“When Problems Become Too Complex, We Long For Simple Solutions, Even if They Are Wrong.”
As our world becomes more complex and problems become more difficult to solve, we turn to simple solutions that give our psyches comfort. How do we deal with poverty, over-population, global climate change, endless wars? It’s difficult to figure out what to do. We are all drawn to someone who seems to know the answer. “ISIS? Trust me, I’ll eliminate them in short order,” says Mr. Trump. Too many people in the world and an economic system that keeps people in poverty? “Don’t worry, I’ll build a wall to keep illegal immigrants out,” says Mr. Trump, “and I’ll get Mexico to pay for it.” – Dr Jed Diamond http://menalive.com/the-real-reason-donald-trump-will-be-our-next-president/#more-3797 *
And so we dumb-down, over-simplify, remove the complexity at all cost and create a world where we don’t have to teach children to cope with their emotions, reactions, confusions, difficulties, dilemmas and they grow up not able to make decisions, solve problems or live independently. Universities and college campuses were once places for rich learning, transitioning into adult life, enthusiastic debate, the forming of principles, the development of a set of ethics and the tools which would last us through life. They were once a place to test the water, to be free of parental scrutiny and ideals where the young leaned to live independently, to make ‘mistakes’, to try our new lifestyles, to try on political concepts, to cast of the limitations of childhood and the rules of home. Today it seems parents follow, hovering, observing and ready at a moment’s notice to intervene, rescue, defend and prevent the learning that could be happening. Of course they do it for the ‘best’ of reasons, they love their children and are keen to protect them from harm, influences they don’t approve of and ideas they don’t agree with. In being so involved they take away the young person’s opportunities to learn ,discover and develop. Surely when we have children the aim is to eventually produce self-sufficient, independent, responsible, caring adults. An old friend, who birthed three girls, used to say that her aim for childhood was to raise children who could think for themselves and clean their own ears! Later it was that they should be completely self-reliant and not need her, although of course she hoped love would survive the rigours of growing up and affection would be present. If we try to raise children to be our friends, our companions, our saviours and our carers we are surely doing them a grave disservice, stilting their growth and tying them to us in an unhealthy, unproductive way.

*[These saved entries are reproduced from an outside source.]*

{"compound": "rhombohedral KNbO₃", "space_group": "#160", "system": "(11-20) in-plane biaxial strain of -3%", "method": "LDA", "volume [Å³ per atom]": 12.0, "expt.": "unstrained KNbO3 (P4mm): volume 12.98 Å³/atom (diffraction)"}
{"compound": "Cu-Al-Ga compound Cu₄AlGa", "space_group": "#47", "method": "r²SCAN", "volume [Å³ per atom]": 12.4}
{"compound": "magnesium gold fluoride MgAu₂F₁₂", "space_group": "#115", "system": "at p = 2 GPa", "method": "LDA", "volume [Å³ per atom]": 13.3}
{"compound": "FeB", "space_group": "P-6m2", "system": "+0.75% uniaxial strain along [1-100]", "method": "PBEsol", "volume [Å³ per atom]": 8.0, "expt.": "unstrained FeB (Pnma): volume 8.23 Å³/atom (300 K, diffraction)"}
{"compound": "Ag2 Hg1 S4 Si1", "space_group": "#31", "system": "(001) in-plane biaxial strain of -4.5%", "method": "PBEsol", "volume [Å³ per atom]": 20.7}
{"compound": "Al1 Cu1 Si1 Te4", "space_group": "#82", "system": "(001) in-plane biaxial strain of -1%", "method": "PET-OMAD-S (machine-learned potential)", "volume [Å³ per atom]": 28.3}
{"compound": "tin carbide Sn₇C₃", "space_group": "#8", "method": "PBEsol", "volume [Å³ per atom]": 23.6}
{"compound": "C₁₂H₁₀Cl₂ZnN₂O₄", "space_group": "#2", "system": "+1.5% strain applied along the [100] axis", "method": "r2SCAN+D3(BJ)", "volume [Å³ per atom]": 10.4}
{"compound": "Nb-Ru-Zn compound NbRu₂Zn", "space_group": "#225", "method": "LDA", "volume [Å³ per atom]": 14.0}
{"compound": "Al2 In5 N3 P4", "space_group": "#160", "method": "PBEsol", "volume [Å³ per atom]": 19.5}
{"compound": "SnTe2", "space_group": "P63mc", "method": "rev-vdW-DF2", "volume [Å³ per atom]": 31.4}
{"compound": "Ta-Ti-Ru compound TaTiRu₂", "space_group": "#51", "system": "(010) in-plane biaxial strain of +1%", "method": "PET-MAD-S 1.6 (machine-learned potential)", "volume [Å³ per atom]": 15.6}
Within PBE+D3(BJ), rhombohedral ordered WSe0.25S1.75 [R3m, #160] ((0001)-plane biaxial strain: +0.5%) is found to have a static permittivity of 12.1. Within GGA-PBEsol, hexagonal ordered Hg0.5Mg0.5S [P6_3mc, #186] (remark: doubtful) is found to have a static permittivity of 12.2.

Simulation summary

Calculations on Pd₈Zn₃P₂ (Cmmm) with r2SCAN yield an interband ε2 at 3 eV of 12 and an interband ε2 at 5 eV of 5.6.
First-principles data

Compound, System, Method, Remark, Shortest In–F bond length [Å], Longest In-F bond distance [Å], Shortest In–O bond length [Å], Longest In-O bond distance [Å]
bixbyite-type In2O3(111) fluorinated to 10.1 F atoms/nm², surface In atom (bonded to 4 F and 3 O; 2.1 Å below the surface's top heavy atom), r2SCAN+rVV10, one of several forms of this termination, 2.10, 2.24, 2.12, 2.28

Calculated properties

At the r2SCAN+rVV10 level, cerium-doped HfO₂, monoclinic P21/c polymorph, 6.25% cation-site doping (on a (001) polar-phase template at 0% epitaxial strain, in its own energetically favored orientation, one Hf₃₀Ce₂O₆₄ quasirandom configuration) shows a ρ of 10.012 g/cc and an effective polar phonon frequency of 339 cm⁻¹. At the rev-vdW-DF2 level, one Mg atom on free-standing monolayer 1H-NbS2 with one S vacancy in the upper face (where it lands from above) shows an atoms-in-molecules (AIM) charge on Mg of 1.23 e, a Hirshfeld atomic spin moment, Mg of 0.00 μB, a net spin moment of 0 μB, a d_min(Mg–S) of 2.52 Å and a d_min(Mg–Nb) of 2.94 Å. According to rev-vdW-DF2, C₂H₂(ads) on clean Cu(111) (coverage 1.14 × 10¹⁴ cm⁻², molecular state) has a shortest bond length between an C atom of the adsorbate and an Cu atom of the surface of 2.03 Å. According to a collision-limit estimate on ωB97M(2)//PBE0-D3(BJ) with Lindemann falloff, the gas-phase reaction WO2 → WO + O (remark: not checked against measurements; spin-orbit coupling is treated only roughly; a ground state's spin is unsure) has an upper bound on the rate constant as log10(k/s⁻¹), 300 °C, 100 Pa N₂ of -50.6. At the CCSD(T)//PBE0-D3(BJ) level, the gas-phase reaction Hdmap → CH3N(CH2)CH3 + CH3CHOH (Hdmap: 1-dimethylamino-2-propanol) (remark: not checked against measurements) shows an enthalpy change for the reaction at 298 K of 337.3 kJ/mol. At the HSE06 (relaxed in HSE06) level, an O vacancy with two H inside, in amorphous InGaZnO (cation ratio In:Ga:Zn = 4:1:1) (site mean) (remark: a learned potential made the glass; not checked against measurements; the RPA puts such levels lower in energy) shows a (2+/0) transition level below the conduction band of -0.87 eV and a +2/0 defect level depth below the conduction band edge (positive = below EC), after any hop to a lower-energy site in each charge state of -0.83 eV. According to PBE0-D3(BJ)//ωB97X-D3(BJ), the gas-phase dissociation TaCl3Br → TaCl3 + Br (remark: not checked against measurements; a ground state's spin is unsure) has a bond dissociation energy D_0 of 3.77 eV. According to B3LYP-D4/C-PCM, the first intermediate in the aqueous cleavage of the Si-O bond of SiF3-OSi(CH3)3 (a cluster model of a silylated oxide or low-k film) by F⁻ (3 further explicit waters, etchant at 1 mol/L, associative path; at this point: adduct) has a Si-O bond distance (bond to the leaving group) of 1.642 Å.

* polar o-Hf0.5Zr0.5O2 with 6.25% of the cations replaced by Ga and 1.56% of the O sites left vacant as compensation, (001) film at -1% biaxial strain, one quasi-random Hf15Zr15Ga2O63 cell, single domain, axis 1 the long one and 3 along the polarization as counted from fluorite: r²SCAN+rVV10 (remark: not checked against measurements) elastic stiffness C44 77 GPa, elastic stiffness C55 76 GPa, elastic stiffness C66 118 GPa
* α-cristobalite SiO2(101) with 4.9 Q³ silanols/nm², C atom (in a molecule with no bond to the surface; bonded to H, C and N; one of 2 alike) of intact adsorbed imidazole, coverage 0.61 per nm²: PBEsol ΔSCF on r²SCAN+rVV10 geometries (remark: its lab check passed, but had no case like this) C 1s core-level binding energy (CLBE, from the surface's pre-adsorption vacuum level, aligned to one measured peak) 290.83 eV
* 2H-MoS2 (P6_3/mmc), ruthenium interstitial: hybrid DFT (HSE06) (remark: a lower state may be missing; a charge may not be stable; a further charge may be stable; this method missed its lab check) lowest charge state that is stable -2 e
* a-Si3N4 surface model with 4.3 NH2 sites and 4.3 NH sites per nm², etch step (*N)2SiF2 + H2O(g) → (*N)SiF2(OH) + *NH (H2O breaking the Si-N back bond; once the site has reacted with 1 HF), at the Si that starts bonded to F at 1.59, F at 1.60, N at 1.72 and N at 1.73 Å, whose 1.72 Å bond breaks, 1.16 nm² cell: HSE06-D3(BJ)//r²SCAN+rVV10 (remark: not checked against measurements; one patch of a glass that a learned potential made; one site of one small amorphous model; the surface is metastable, as it has a lower form) reactant adsorption energy (negative if bound) -0.64 eV, net energy change from non-interacting reactants to product at the preferred site among those tested -1.28 eV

| crystal | symmetry | system | functional | work function [eV] |
|---|---|---|---|---|
| (061) orthorhombic NdCoSi2 surface | #63 | no spin | DFT (r2SCAN) | 3.79 |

Simulation summary

| Compound | Symmetry | Theory | Remark | Energy relative to the F-43m structure [meV/atom] |
|---|---|---|---|---|
| TaNiGa | Cmcm | DFT (LDA) | doubtful: it includes the strain energy of another functional's geometry | 69.38 |
| NiZnAs | P4/nmm, #129 | AM05 | doubtful: it includes the strain energy of another functional's geometry | -51.69 |
| ZrCo5 | P6/mmm, #191 | hybrid DFT (HSE06) | doubtful: the run may have ended in a false, metastable or unconverged electronic or spin state | 55.80 |
| indium(III) telluride | Imm2, #44 | BEEF-vdW | - | -37.65 |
First-principles data

Formula	Symmetry	Functional	Energy above hull [meV/atom]	Density [g/cm³]	Formation energy with spin-orbit coupling [eV/atom]
Sb3TeAt7	P3m1	r²SCAN+rVV10	5	7.11	-0.153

Computed values

[r²SCAN] zinc blende BP, substitutional Ga impurity at the B site: minimum Ga–P interatomic distance in charge state 0 = 2.17 angstrom, magnitude of the Ga displacement from its lattice site for defect charge 0 = 0.02 angstrom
{"formula": "CH2NH2(ads) → CH2NH(ads) + H(ads) on the Mo(321) surface", "xc": "optB88-vdW//rev-vdW-DF2", "remark": "not checked against measurements", "ΔE_rxn (species adsorbed separately) [eV]": -0.73}
{"formula": "the reaction CH2CCHCC* → CHCCHCC* + H* on Al/Rh-terminated RhAl(110)", "xc": "optB88-vdW//rev-vdW-DF2", "remark": "not checked against measurements", "ΔE_rxn (species adsorbed separately) [eV]": 0.11}
{"formula": "conversion of adsorbed CH2NC and adsorbed oxygen into adsorbed CHNC and adsorbed OH on Ru(0001)", "xc": "r2SCAN+rVV10//rev-vdW-DF2", "remark": "not checked against measurements", "ΔE_rxn (species adsorbed separately) [eV]": 0.54}
{"formula": "Ge-terminated Si(001)-(2×1), clean apart from the reaction site, with Ge as the top atomic layer", "case": "reaction C(CH3)3* → H* + CH2C(CH3)2(g) (β-hydride elimination; the group's β H atom goes to a surface Ge atom that is two bonds from its site) at the two atoms of one dimer (Ge-C(CH3)3 and Ge-H), lateral cell area of 2.36 nm²", "xc": "r2SCAN+rVV10", "remark": "not checked against measurements; a state with two lone dangling bonds may have a lower, spin-polarized form; its electronic state is in doubt", "ΔE_rxn (separated products) [eV]": 1.85, "desorption energy of the gas-phase product [eV]": 1.02}
{"formula": "the reaction CNH* → CN* + H* on N-terminated ε-TaN(10-11)", "xc": "optB88-vdW//rev-vdW-DF2", "remark": "not checked against measurements", "ΔE_rxn (species adsorbed separately) [eV]": -0.75}
{"formula": "Mo(NH2)F2* dissociation to Mo(NH2)F* and F* on the Mo/N termination of β-Mo2N(001)", "xc": "RPBE//rev-vdW-DF2", "remark": "this method puts whole depositions too far uphill", "ΔE_rxn (species adsorbed separately) [eV]": 0.02}
{"formula": "methyl-terminated amorphous SiO2 with residual OH (2.8 Si-CH3 and 1.4 OH per nm²), a model of SiOCH", "case": "reaction AsH3 → AsH2* + H* (with the H going to the surface's O, opening one of the surface's Si-O bonds), slab cell with a surface area of 1.45 nm²", "xc": "r2SCAN+rVV10", "remark": "not checked against measurements; one patch of a glass that a learned potential made; the slab may have a lower form", "final-state energy with products adsorbed, relative to reactants at infinite separation [eV]": 1.37}
{"formula": "dissociation of adsorbed Al(C2H5)(CH3) into adsorbed Al(CH3) and C2H5 on the Al-terminated Al3Ta(110) surface", "xc": "rev-vdW-DF2", "remark": "this method puts whole depositions too far uphill", "ΔE_rxn (species adsorbed separately) [eV]": 0.24}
Calculated properties

monoclinic LiNaO₄Te in P2/c, #13 by r2SCAN+rVV10 → formation enthalpy -1.62 eV atom⁻¹
monoclinic GaLaO₆Y₂ in Cc, #9 by DFT-r2SCAN → formation enthalpy -3.40 eV atom⁻¹
cryolite-type F₆MnNa₃ by r2SCAN+U → density ρ 3.19 g cm⁻³, ΔE vs. competing phases -1 meV/atom
CuNiO2 in I41/amd by DFT-r2SCAN → density ρ 6.77 g cm⁻³, ΔE vs. competing phases 25 meV/atom, cohesive energy 4.50 eV atom⁻¹
trigonal Ac₃EuO₄Se₂ in P3m1, #156 by DFT-r2SCAN → volume 22.1 Å³ per atom
Sn2P2O7 in Fdd2 by DFT-r2SCAN → magnetic moment per atom 0.00 μ_B/atom
tetragonal Al₈MgMn₄ in I4/mmm, #139 by DFT-r2SCAN → volume 15.1 Å³ per atom
trigonal Co₃Na₂S₆ in P-31m, #162 by DFT-PBE → maximum on-site magnetic moment 0.17 μB, saturation magnetic polarisation Js 0.05 T, magnitude of the spin polarisation of the Fermi-level density of states 46 %, min(E_non-FM) − EFM 2 meV per magnetic atom
rhombohedral BaCl₆Zr in R-3, #148 by r2SCAN+rVV10 → volume 29.7 Å³ per atom
CsLiMnO3 in Pmma by r2SCAN+U → magnetic moment per atom 0.00 μ_B/atom
hexagonal CsPRh in P6₃/mmc, #194 by r2SCAN+rVV10 → volume 26.2 Å³ per atom
rhombohedral BiAlO3 in R3c by r2SCAN+rVV10 → modulus of elasticity in shear 79 GPa, E-modulus 200 GPa
hexagonal BBeCo in P-62m, #189 by DFT-r2SCAN → density ρ 5.81 g cm⁻³, electronic density of states at the Fermi level N(EF) 0.22 per eV per atom
tetragonal CrO₆OsSr₂ in P4/mcc, #124 by r2SCAN+U → formation enthalpy -2.45 eV atom⁻¹
trigonal HgMnO₆Te in P312, #149 by r2SCAN+U → magnetic moment per atom 0.33 μ_B/atom
trigonal KO₃SeTl in P-3, #147 by DFT-HSE06 → calculated energy band gap 3.48 eV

It takes dedication to teach children to look after themselves, to be safe, to make good decisions, to have wisdom and compassion, to act ethically, to be honourable, fair and self- sufficient. It requires commitment, time, patience and a degree of maturity, self-knowledge and awareness, plus a sense of humour and the ability to laugh heartily at ourselves. We must never forget that whatever we do we are modelling for our children. What we do they will do. What we say they will say. What we believe they will believe. That is a huge responsibility. If you raise the children of others, you have additional responsibilities to ensure you are the best parent possible, to give them the best life possible but firstly to ensure that there was really no other option for them but adoption. You need to have a clear conscience, to have done your research adequately because you will be answerable for the rest of your life to the child you made an adoptee. In addition you need to be fully cognisant of the things adoptees may bring with them into the adopted life – grief, loss, trauma, stigma, damage, PTSD, the deprivation from loss of language, culture, food, family, motherland. You need to be familiar with the stages of the adopted life and what to do to assist if necessary. You need to know when to step back, how to deal with your fears, disappointments, inabilities, inadequacies,frustrations, denials and preconceived ideas. You will need a sense of humour, patience, a strong sense of self, endurance, support, the ability to change your mind and ideas and to cope with feeling threatened by the unknown, the uncertain and the unresolved. You will need to prepare yourself as best you can and know that no amount of preparation will ever be enough to deal with the reality of adoption. It has a way of taking by surprise, shocking, astounding, engulfing, overwhelming, numbing, enriching and surprising!